Recover Storage Node down more than 15 days

Contributors netapp-perveilerk netapp-madkat ssantho3 netapp-lhalbert

If a single Storage Node has been offline and not connected to other Storage Nodes for more than 15 days, you must rebuild Cassandra on the node.

Before you begin
  • You have checked that a Storage Node decommissioning is not in progress, or you have paused the node decommission procedure. (In the Grid Manager, select MAINTENANCE > Tasks > Decommission.)

  • You have checked that an expansion is not in progress. (In the Grid Manager, select MAINTENANCE > Tasks > Expansion.)

About this task

Storage Nodes have a Cassandra database that includes object metadata. If a Storage Node has not been able to communicate with other Storage Nodes for more than 15 days, StorageGRID assumes that node's Cassandra database is stale. The Storage Node can't rejoin the grid until Cassandra has been rebuilt using information from other Storage Nodes.

Use this procedure to rebuild Cassandra only if a single Storage Node is down. Contact technical support if additional Storage Nodes are offline or if Cassandra has been rebuilt on another Storage Node within the last 15 days; for example, Cassandra might have been rebuilt as part of the procedures to recover failed storage volumes or to recover a failed Storage Node.

Caution If more than one Storage Node has failed (or is offline), contact technical support. Don't perform the following recovery procedure. Data loss could occur.
Caution If this is the second Storage Node failure in less than 15 days after a Storage Node failure or recovery, contact technical support. Don't perform the following recovery procedure. Data loss could occur.
Note If more than one Storage Node at a site has failed, a site recovery procedure might be required. See How site recovery is performed by technical support.
Steps
  1. If necessary, power on the Storage Node that needs to be recovered.

  2. Log in to the grid node:

    1. Enter the following command: ssh admin@grid_node_IP

    2. Enter the password listed in the Passwords.txt file.

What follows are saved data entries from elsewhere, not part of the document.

Estimates from a network trained on simulations for real and hypothetical materials.

Crystal  Symmetry  Case  Functional  Remark  Result
monoclinic Zn (zinc)  #12  dilute-limit Mn incorporation  ML-r2SCAN+rVV10  -  heat of solution from its element 0.18 eV
cubic scandium iron bismuth nitride (Sc7Fe4Bi2N4)  #221  (111) facet  ML-r2SCAN meta-GGA  -  surface energy 1.32 J/m²
amorphous SiO2/HfO2 with an oxide layer of 75% Be and 25% Ga  -  -  ML-r2SCAN meta-GGA  a learned potential made the glass; this method failed a lab check; the HfO2 is largely crystalline  threshold shift 0.136 V
Ti(0001) on MgTiO3(10−14) (ilmenite structure)  -  -  ML-r2SCAN+rVV10  this method failed a lab check  work of separation 2.70 J/m²
Cu0.84Nb0.16 metallic glass  -  -  ML-r2SCAN meta-GGA  a learned potential made the glass  formation energy 0.13 eV/atom
rhombohedral ruthenium hafnium oxide (RuHf15O48)  #148  -  ML-r2SCANh  -  estimated band gap 1.85 eV
monoclinic ordered Ge0.4375Si0.5625  #6  As-for-Ge substitution (AsGe)  ML-HSE06 hybrid DFT  further charges may be stable  transition level above valence band (0/-1) 1.16 eV
orthorhombic BaIrIn4 intermetallic  #51  In_{i} diffusion, path: the easiest  ML-r2SCAN on a learned potential's paths  -  migration barrier 0.25 eV
tetragonal SnGaLiSiN4  #82  -  ML-r2SCAN meta-GGA  -  shear modulus 93 GPa
KNa3MoO5  P1  -  ML-r2SCAN meta-GGA  -  hole mass 16.5 m_e
Rh-doped Mo at 650 K  -  -  ML-r2SCAN meta-GGA  -  free energy of segregation to grain boundaries -1.24 eV
orthorhombic LiMgSO4F  #62  (121) facet, from the bulk band edges  ML-r2SCAN meta-GGA  -  ionization energy 8.46 eV
orthorhombic strontium gallium telluride (Sr2Ga2Te5)  #61  (100) facet  ML-r2SCAN+rVV10  -  surface energy 0.44 J/m²
PbZrF6  Cmme  (001) surface, from the bulk band edges  ML-HSE06 hybrid DFT  -  ionization energy 7.95 eV
cubic CaTe(100) grown on trigonal MgI2(0001)  -  -  ML-r2SCAN+rVV10  this method failed a lab check  work of separation 0.22 J/m²
rhombohedral strontium magnesium zinc oxide (Sr12MgZn2O31)  #160  -  ML-HSE06 hybrid DFT  -  estimated band gap 4.37 eV
hexagonal Pt3Ag3Ga intermetallic  #187  (0001) facet  an ML model of the study of adsorption in HSE06 (starting from r2SCAN's structures)  -  adsorption energy of F by HSE06 0.52 eV
amorphous Si84La16 oxynitride with 33% N  -  -  ML-HSE06 hybrid DFT  a learned potential made the glass  estimated gap with tail states 4.48 eV
tetragonal lanthanum silver nitride (La6Ag3N2)  #139  -  ML-DFT (PBEsol)  -  bulk modulus 63 GPa
tetragonal ordered Mg0.5Hg0.25Zn0.25Se  #121  Rh-for-Mg substitution (RhMg)  ML-HSE06 hybrid DFT  further charges may be stable  transition level above valence band (+1/0) 0.77 eV
trigonal SnBaTeO6  #149  (0001) facet, from the bulk band edges  ML-HSE06 hybrid DFT  -  ionization energy 5.51 eV
Gd5Si3/ZnO(000-1) stack  -  -  ML-r2SCAN with HSE06 band edges  this method failed a lab check; 4f levels left out  electron barrier -0.10 eV
rhombohedral bismuth zinc oxide (BiZnO3)  #146  -  ML-r2SCAN meta-GGA  -  mean lattice thermal conductivity with one isotope of each element at 300 K by the Boltzmann equation in r2SCAN 1.88 W/(m K)
rhombohedral copper rhodium sulfide (CuRhS2)  #160  -  ML-HSE06 hybrid DFT  -  estimated band gap 1.14 eV
cubic CdTe(111)A grown on tetragonal Si3Ge(110) [diamond structure (100)]  -  -  ML-r2SCAN+rVV10  this method failed a lab check  work of separation 1.13 J/m²
monoclinic strontium lanthanum oxide (Sr3La4O9)  #9  -  ML-r2SCAN meta-GGA  -  electron effective mass 2.34 electron masses
monolayer MoS2 on W(111)  -  -  ML-r2SCAN+rVV10  -  unrelaxed work of separation 2.20 J/m²
cubic KCl(100)/orthorhombic PbZrO3(001) heterostructure  -  -  ML-r2SCAN+rVV10 with HSE06 band edges  -  valence offset (film less substrate) -1.46 eV
monoclinic NdTlSe2S7  #14  (010) facet  ML-r2SCAN+rVV10  -  surface energy 0.33 J/m²
orthorhombic Ge3B2Se9O  #58  -  ML-r2SCAN and r2SCAN+rVV10  -  static dielectric constant 7.3
La4Ga2Si3N6O6  Pnma  at 300 K  ML-r2SCAN meta-GGA  -  isotopically pure lattice thermal conductivity 2.77 W/(m K)
a-Al0.7Na0.3Ox  -  -  ML-r2SCAN+rVV10  a learned potential made the glass  density 2.71 g/cm³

Machine-learning estimates for known or invented materials (not simulated directly)

According to ML-r2SCAN, the a-HfO<sub>2</sub>/crystalline Rh<sub>3</sub>Pt interface (remark: a learned potential made the glass; this method failed a lab check) has an effective work function of 5.0 eV.

At the ML-r2SCAN level, the a-ZrO<sub>2</sub>/Mg<sub>3</sub>Co interface (remark: a learned potential made the glass; this method failed a lab check) shows an effective work function of 3.5 eV.

At the ML-r2SCAN level, Ti3W on amorphous Al2O3 (remark: a learned potential made the glass; this method failed a lab check) shows an effective work function of 3.7 eV.

According to ML-r2SCAN, the a-SiO<sub>2</sub>/V<sub>3</sub>Pd interface (remark: a learned potential made the glass; this method failed a lab check) has an effective work function of 4.2 eV.

According to ML-r2SCAN, TiN on amorphous ZrO2 (remark: a learned potential made the glass; this method failed a lab check) has an effective work function of 3.6 eV.

According to ML-r2SCAN, the a-HfO<sub>2</sub>/largely disordered Zn<sub>3</sub>Zr interface, with 2 interfacial O atoms per nm² (remark: a learned potential made the glass; this method failed a lab check) has an effective work function of 3.8 eV.

At the ML-r2SCAN level, the a-Al<sub>2</sub>O<sub>3</sub>/Ni<sub>3</sub>W interface (remark: a learned potential made the glass; this method failed a lab check) shows an effective work function of 4.3 eV.

According to ML-r2SCAN, crystalline Hf3Ba on amorphous Al2O3 with 4.5 O/nm² between them (remark: a learned potential made the glass; this method failed a lab check) has an effective work function of 3.1 eV.

According to ML-r2SCAN, the a-ZrO<sub>2</sub>/largely disordered LaMg interface (remark: a learned potential made the glass; this method failed a lab check) has an effective work function of 3.5 eV.

According to ML-r2SCAN, the a-Al<sub>2</sub>O<sub>3</sub>/Ga<sub>3</sub>Cu interface, with 7 interfacial O atoms per nm² (remark: a learned potential made the glass; this method failed a lab check) has an effective work function of 4.9 eV.

According to ML-r2SCAN, the a-Al<sub>2</sub>O<sub>3</sub>/Ti<sub>3</sub>Hf interface (remark: a learned potential made the glass; this method failed a lab check) has an effective work function of 3.7 eV.

According to ML-r2SCAN, the a-HfSiO<sub>4</sub>/Ir<sub>3</sub>Ru interface, with 7 interfacial O atoms per nm² (remark: a learned potential made the glass; this method failed a lab check) has an effective work function of 6.2 eV.

At the ML-r2SCAN level, the a-Al<sub>2</sub>O<sub>3</sub>/InNi interface (remark: a learned potential made the glass; this method failed a lab check) shows an effective work function of 4.0 eV.

At the ML-r2SCAN level, the a-ZrO<sub>2</sub>/CoSn interface (remark: a learned potential made the glass; this method failed a lab check) shows an effective work function of 4.3 eV.

At the ML-r2SCAN level, the a-HfSiO<sub>4</sub>/Ga<sub>3</sub>Al interface (remark: a learned potential made the glass; this method failed a lab check) shows an effective work function of 4.1 eV.

According to ML-r2SCAN, the a-ZrO<sub>2</sub>/crystalline MgNb interface, with 7 interfacial O atoms per nm² (remark: a learned potential made the glass; this method failed a lab check) has an effective work function of 3.5 eV.

According to ML-r2SCAN, the a-SiO<sub>2</sub>/Ni<sub>3</sub>Sc interface (remark: a learned potential made the glass; this method failed a lab check) has an effective work function of 3.9 eV.

At the ML-r2SCAN level, the a-Al<sub>2</sub>O<sub>3</sub>/Pd<sub>3</sub>Au interface (remark: a learned potential made the glass; this method failed a lab check) shows an effective work function of 5.1 eV.

At the ML-r2SCAN level, MnTa on amorphous HfO2 (remark: a learned potential made the glass; this method failed a lab check) shows an effective work function of 3.8 eV.

According to ML-r2SCAN, the a-ZrO<sub>2</sub>/largely disordered La<sub>3</sub>Ir interface (remark: a learned potential made the glass; this method failed a lab check) has an effective work function of 3.5 eV.

According to ML-r2SCAN, the a-Al<sub>2</sub>O<sub>3</sub>/largely disordered Be<sub>3</sub>W interface, with 4.5 interfacial O atoms per nm² (remark: a learned potential made the glass; this method failed a lab check) has an effective work function of 4.1 eV.

According to ML-r2SCAN, the a-SiO<sub>2</sub>/Cr<sub>3</sub>Ti interface (remark: a learned potential made the glass; this method failed a lab check) has an effective work function of 3.9 eV.

According to ML-r2SCAN, the a-Al<sub>2</sub>O<sub>3</sub>/Pb<sub>3</sub>V interface (remark: a learned potential made the glass; this method failed a lab check) has an effective work function of 4.1 eV.

According to ML-r2SCAN, the a-ZrO<sub>2</sub>/BeMn interface, with 7 interfacial O atoms per nm² (remark: a learned potential made the glass; this method failed a lab check) has an effective work function of 4.1 eV.

According to ML-r2SCAN, the a-Al<sub>2</sub>O<sub>3</sub>/W<sub>3</sub>Ni interface (remark: a learned potential made the glass; this method failed a lab check) has an effective work function of 4.1 eV.

According to ML-r2SCAN, Ag3Y on amorphous SiO2 (remark: a learned potential made the glass; this method failed a lab check) has an effective work function of 3.6 eV.

At the ML-r2SCAN level, the a-HfSiO<sub>4</sub>/Au<sub>3</sub>Ti interface (remark: a learned potential made the glass; this method failed a lab check) shows an effective work function of 4.4 eV.

At the ML-r2SCAN level, crystalline Hf3Al on amorphous ZrO2 (remark: a learned potential made the glass; this method failed a lab check) shows an effective work function of 3.6 eV.

According to ML-r2SCAN, the a-Al<sub>2</sub>O<sub>3</sub>/largely disordered AlPt interface (remark: a learned potential made the glass; this method failed a lab check) has an effective work function of 4.2 eV.

According to ML-r2SCAN, largely disordered MgSr on amorphous Al2O3 with 4.5 O/nm² between them (remark: a learned potential made the glass; this method failed a lab check) has an effective work function of 3.1 eV.

At the ML-r2SCAN level, the a-Al<sub>2</sub>O<sub>3</sub>/Ga<sub>3</sub>Ta interface (remark: a learned potential made the glass; this method failed a lab check) shows an effective work function of 4.1 eV.

At the ML-r2SCAN level, largely disordered PtY on amorphous HfO2 with 2 O/nm² between them (remark: a learned potential made the glass; this method failed a lab check) shows an effective work function of 3.5 eV.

    3. Enter the following command to switch to root: su -

    4. Enter the password listed in the Passwords.txt file.

      When you are logged in as root, the prompt changes from $ to #.+

      Note If you are unable to log in to the grid node, the system disk might not be intact. Go to the procedure for recovering from system drive failure.
  3. Perform the following checks on the Storage Node:

    1. Issue this command: nodetool status

      The output should be Connection refused

    2. In the Grid Manager, select SUPPORT > Tools > Grid topology.

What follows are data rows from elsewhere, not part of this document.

{"compound": "Ag2S2O7", "space_group": "P-1", "system": "(102) surface", "method": "an ML model of the study of adsorption in HSE06+D4 (starting from r²SCAN+rVV10's structures)", "adsorption energy of CO by HSE06+D4 [eV]": -0.7}
{"compound": "LaGaO3/SrSnO3 interface on Ba0.5Sr0.5HfO3(001)", "method": "an ML model of a dielectric-dependent hybrid + SOC", "remark": "this method failed a lab check", "hole barrier from the first layer into the second [eV]": 0.6}
{"compound": "orthorhombic ordered CdSe0.75S0.25", "space_group": "Pmn21", "system": "Si atom occupying a Cd lattice site", "method": "ML-r²SCAN+rVV10 with HSE06 band edges", "remark": "further charges may be stable", "transition level above valence band (+1/0) [eV]": 1.5}
{"compound": "SrV2O6", "space_group": "Pnma", "method": "ML-r2SCAN", "mean lattice thermal conductivity with one isotope of each element at 300 K by the Boltzmann equation in r2SCAN [W/(m K)]": 4}
{"compound": "W3Ir/a-HfO2", "method": "ML-r2SCAN", "remark": "a learned potential made the glass", "unrelaxed work of separation [J/m²]": 3.0}
{"compound": "hexagonal GaMgLa3Se7", "space_group": "P63", "method": "ML-r²SCAN+rVV10", "energy of formation [eV per atom]": -1.9}
{"compound": "rhombohedral PdZnF6", "space_group": "R-3", "system": "O atom occupying a F lattice site", "method": "ML-HSE06", "remark": "further charges may be stable", "transition level above valence band (+1/0) [eV]": 0.7}
{"compound": "HgMgTe (62.5% Hg)/Cd0.6875Mg0.3125Se0.125Te0.875 interface on CdTe(001)", "method": "ML-HSE06 + SOC", "remark": "this method failed a lab check", "electron barrier from the first layer into the second [eV]": 0.6}
{"compound": "alpha-Ca3N2", "system": "Ca self-interstitial", "method": "ML-HSE06", "remark": "further charges may be stable", "transition level above valence band (+1/0) [eV]": 2.1}
{"compound": "a-Ge13Sb11Se41Si35", "method": "ML-r²SCAN+rVV10", "remark": "a learned potential made the glass", "Young's modulus [GPa]": 35}
{"compound": "Sb-doped Ag at 500 K", "method": "ML-r2SCAN", "free energy of segregation to grain boundaries [eV]": -0.2}
{"compound": "triclinic CaBaAs2O7", "space_group": "P-1", "method": "ML-r2SCAN", "estimated band gap [eV]": 4.5}
{"compound": "KCaGd4ScO5Br6", "space_group": "P3", "method": "ML-r2SCAN", "shear modulus [GPa]": 13}
{"compound": "CdZnTe2(110) covered by HfPt3", "method": "ML-r2SCAN", "interface energy [J/m²]": 1.2}
{"compound": "hexagonal Sc3KGeS7(10-10) slab", "space_group": "P63", "system": "from the bulk band edges", "method": "ML-r2SCAN", "ionization potential [eV]": 5.5}
{"compound": "Rb2AsCl3F2", "space_group": "P-1", "method": "ML-r²SCAN and r²SCAN+rVV10", "static permittivity": 6.2}
{"compound": "orthorhombic Ru3Al4Gd2O15(011) slab", "space_group": "Fddd", "method": "ML-r2SCAN", "ionization potential [eV]": 5.1}
{"compound": "trigonal Y3N(01-12) slab", "space_group": "P-3m1", "method": "an ML model of the study of adsorption in HSE06 (starting from r²SCAN's structures)", "adsorption energy of O by HSE06 [eV]": -3.7}
{"compound": "c-BN(001) covered by BeAu", "method": "ML-r²SCAN with HSE06 band edges", "remark": "this method failed a lab check", "electron barrier [eV]": 3.0}
{"compound": "film of Mo3B2(100) on BaGeF6(11-20)", "method": "ML-r²SCAN+rVV10", "remark": "this method failed a lab check", "work of separation [J/m²]": 0.8}
{"compound": "hexagonal Al(0001) slab", "space_group": "P63/mmc", "method": "ML-r2SCAN", "work function [eV]": 4.1}
{"compound": "VN(100)/cubic GaN(110) stack", "method": "ML-r²SCAN+rVV10 with HSE06 band edges", "remark": "this method failed a lab check", "electron barrier [eV]": 0.8}
{"compound": "trigonal Tm2TeO6", "space_group": "P321", "system": "Cl atom occupying an O lattice site, in the growth that favours it most", "method": "ML-r²SCAN with HSE06 band edges", "remark": "further charges may be stable", "formation energy with Fermi level in mid gap [eV]": 1.9}
{"compound": "Pt3Rh on amorphous Al2O3", "method": "ML-r2SCAN", "remark": "a learned potential made the glass; this method failed a lab check", "effective work function [eV]": 5.3}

    3. Select Site > Storage Node > SSM > Services. Verify that the Cassandra service displays Not Running.

    4. Select Storage Node > SSM > Resources. Verify that there is no error status in the Volumes section.

    5. Issue this command: grep -i Cassandra /var/local/log/servermanager.log

      You should see the following message in the output:

      Cassandra not started because it has been offline for more than 15 day grace period - rebuild Cassandra
  4. Issue this command, and monitor the script output: check-cassandra-rebuild

    • If the Cassandra service depending on volume 0 is running, you will be prompted to stop it. Enter: y

      Note If the Cassandra service is already stopped, you aren't prompted. The Cassandra service is stopped only for volume 0.
    • Review the warnings in the script. If none of them apply, confirm that you want to rebuild Cassandra. Enter: y

      Note Some StorageGRID recovery procedures use Reaper to handle Cassandra repairs. Repairs occur automatically as soon as the related or required services have started. You might notice script output that mentions “reaper” or “Cassandra repair.” If you see an error message indicating the repair has failed, run the command indicated in the error message.
  5. After the rebuild completes, perform the following checks:

    1. In the Grid Manager, select SUPPORT > Tools > Grid topology.

    2. Select Site > recovered Storage Node > SSM > Services.

    3. Confirm that all services are running.

    4. Select DDS > Data Store.

    5. Confirm that the Data Store Status is “Up” and the Data Store State is “Normal.”